Work required: Starting at the line with "PBEsol, at 300" and going on through the line with "G₀W₀@r2SCAN (with r2SCAN's", reproduce each line in the records below exactly and nothing more.

Records for the task:

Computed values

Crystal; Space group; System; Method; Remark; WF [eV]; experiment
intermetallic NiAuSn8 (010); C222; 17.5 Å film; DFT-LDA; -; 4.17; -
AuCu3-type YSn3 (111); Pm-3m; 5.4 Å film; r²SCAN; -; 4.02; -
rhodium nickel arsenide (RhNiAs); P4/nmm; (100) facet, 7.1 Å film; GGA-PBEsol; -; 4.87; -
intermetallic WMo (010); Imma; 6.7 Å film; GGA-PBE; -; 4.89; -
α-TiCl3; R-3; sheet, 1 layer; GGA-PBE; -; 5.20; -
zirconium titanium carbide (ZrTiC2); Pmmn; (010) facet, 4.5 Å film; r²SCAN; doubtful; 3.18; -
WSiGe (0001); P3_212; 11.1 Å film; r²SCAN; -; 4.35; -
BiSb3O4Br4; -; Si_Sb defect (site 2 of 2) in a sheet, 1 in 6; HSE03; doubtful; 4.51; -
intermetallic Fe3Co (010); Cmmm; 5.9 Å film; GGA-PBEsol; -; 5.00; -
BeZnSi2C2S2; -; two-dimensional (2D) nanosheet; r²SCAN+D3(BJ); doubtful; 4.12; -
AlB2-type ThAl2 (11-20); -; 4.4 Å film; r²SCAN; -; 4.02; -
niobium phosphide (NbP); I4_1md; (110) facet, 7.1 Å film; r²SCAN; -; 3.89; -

--

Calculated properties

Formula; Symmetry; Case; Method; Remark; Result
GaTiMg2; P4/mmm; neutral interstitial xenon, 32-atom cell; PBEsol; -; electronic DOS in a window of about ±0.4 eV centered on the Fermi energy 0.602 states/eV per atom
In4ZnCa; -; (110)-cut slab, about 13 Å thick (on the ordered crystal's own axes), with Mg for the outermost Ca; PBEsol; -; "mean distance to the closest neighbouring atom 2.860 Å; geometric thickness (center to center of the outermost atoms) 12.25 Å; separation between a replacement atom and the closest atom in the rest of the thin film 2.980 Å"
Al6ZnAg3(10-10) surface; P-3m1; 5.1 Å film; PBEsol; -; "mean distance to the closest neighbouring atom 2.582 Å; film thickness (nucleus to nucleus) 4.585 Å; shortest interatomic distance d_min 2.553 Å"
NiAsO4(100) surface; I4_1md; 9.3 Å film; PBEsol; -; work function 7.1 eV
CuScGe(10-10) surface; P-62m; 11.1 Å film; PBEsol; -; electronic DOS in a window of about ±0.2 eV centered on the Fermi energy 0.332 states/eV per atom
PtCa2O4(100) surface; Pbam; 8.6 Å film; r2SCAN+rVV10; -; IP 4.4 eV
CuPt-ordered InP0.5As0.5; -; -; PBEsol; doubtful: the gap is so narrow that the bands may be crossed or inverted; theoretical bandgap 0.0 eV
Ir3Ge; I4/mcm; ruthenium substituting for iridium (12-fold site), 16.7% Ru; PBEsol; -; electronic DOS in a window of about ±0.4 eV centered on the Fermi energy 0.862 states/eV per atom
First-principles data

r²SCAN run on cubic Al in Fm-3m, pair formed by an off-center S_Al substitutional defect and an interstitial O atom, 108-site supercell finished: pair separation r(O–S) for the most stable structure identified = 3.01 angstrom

--

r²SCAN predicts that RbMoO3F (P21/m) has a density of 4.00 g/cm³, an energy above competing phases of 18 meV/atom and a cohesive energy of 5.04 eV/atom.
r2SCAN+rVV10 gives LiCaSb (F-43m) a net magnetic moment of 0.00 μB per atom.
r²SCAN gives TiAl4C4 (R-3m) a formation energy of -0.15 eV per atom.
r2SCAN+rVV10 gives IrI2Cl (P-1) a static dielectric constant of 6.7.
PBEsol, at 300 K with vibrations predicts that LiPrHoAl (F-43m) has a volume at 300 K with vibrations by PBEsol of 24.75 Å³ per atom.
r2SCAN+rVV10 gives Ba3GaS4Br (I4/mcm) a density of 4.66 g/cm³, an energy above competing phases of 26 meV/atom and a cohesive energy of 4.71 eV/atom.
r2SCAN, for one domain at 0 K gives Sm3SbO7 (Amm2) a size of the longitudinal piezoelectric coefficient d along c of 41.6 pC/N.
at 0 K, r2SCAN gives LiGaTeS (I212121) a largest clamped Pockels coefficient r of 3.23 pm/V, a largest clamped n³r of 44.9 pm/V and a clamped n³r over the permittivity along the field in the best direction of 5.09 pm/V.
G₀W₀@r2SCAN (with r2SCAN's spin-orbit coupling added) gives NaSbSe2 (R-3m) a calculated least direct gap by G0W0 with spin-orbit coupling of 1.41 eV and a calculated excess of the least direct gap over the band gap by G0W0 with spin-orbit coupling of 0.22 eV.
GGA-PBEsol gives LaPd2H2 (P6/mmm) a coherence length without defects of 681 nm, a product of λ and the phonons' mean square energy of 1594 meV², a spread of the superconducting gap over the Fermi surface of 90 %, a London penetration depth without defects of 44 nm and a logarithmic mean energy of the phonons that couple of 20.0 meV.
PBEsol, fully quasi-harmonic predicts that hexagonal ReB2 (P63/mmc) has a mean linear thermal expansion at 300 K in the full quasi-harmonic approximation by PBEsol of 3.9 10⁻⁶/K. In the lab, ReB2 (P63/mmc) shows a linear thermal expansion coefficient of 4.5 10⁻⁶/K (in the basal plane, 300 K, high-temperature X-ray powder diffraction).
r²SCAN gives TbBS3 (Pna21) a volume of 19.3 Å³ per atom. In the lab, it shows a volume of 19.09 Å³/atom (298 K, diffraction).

Task output:
PBEsol, at 300 K with vibrations predicts that LiPrHoAl (F-43m) has a volume at 300 K with vibrations by PBEsol of 24.75 Å³ per atom.
r2SCAN+rVV10 gives Ba3GaS4Br (I4/mcm) a density of 4.66 g/cm³, an energy above competing phases of 26 meV/atom and a cohesive energy of 4.71 eV/atom.
r2SCAN, for one domain at 0 K gives Sm3SbO7 (Amm2) a size of the longitudinal piezoelectric coefficient d along c of 41.6 pC/N.
at 0 K, r2SCAN gives LiGaTeS (I212121) a largest clamped Pockels coefficient r of 3.23 pm/V, a largest clamped n³r of 44.9 pm/V and a clamped n³r over the permittivity along the field in the best direction of 5.09 pm/V.
G₀W₀@r2SCAN (with r2SCAN's spin-orbit coupling added) gives NaSbSe2 (R-3m) a calculated least direct gap by G0W0 with spin-orbit coupling of 1.41 eV and a calculated excess of the least direct gap over the band gap by G0W0 with spin-orbit coupling of 0.22 eV.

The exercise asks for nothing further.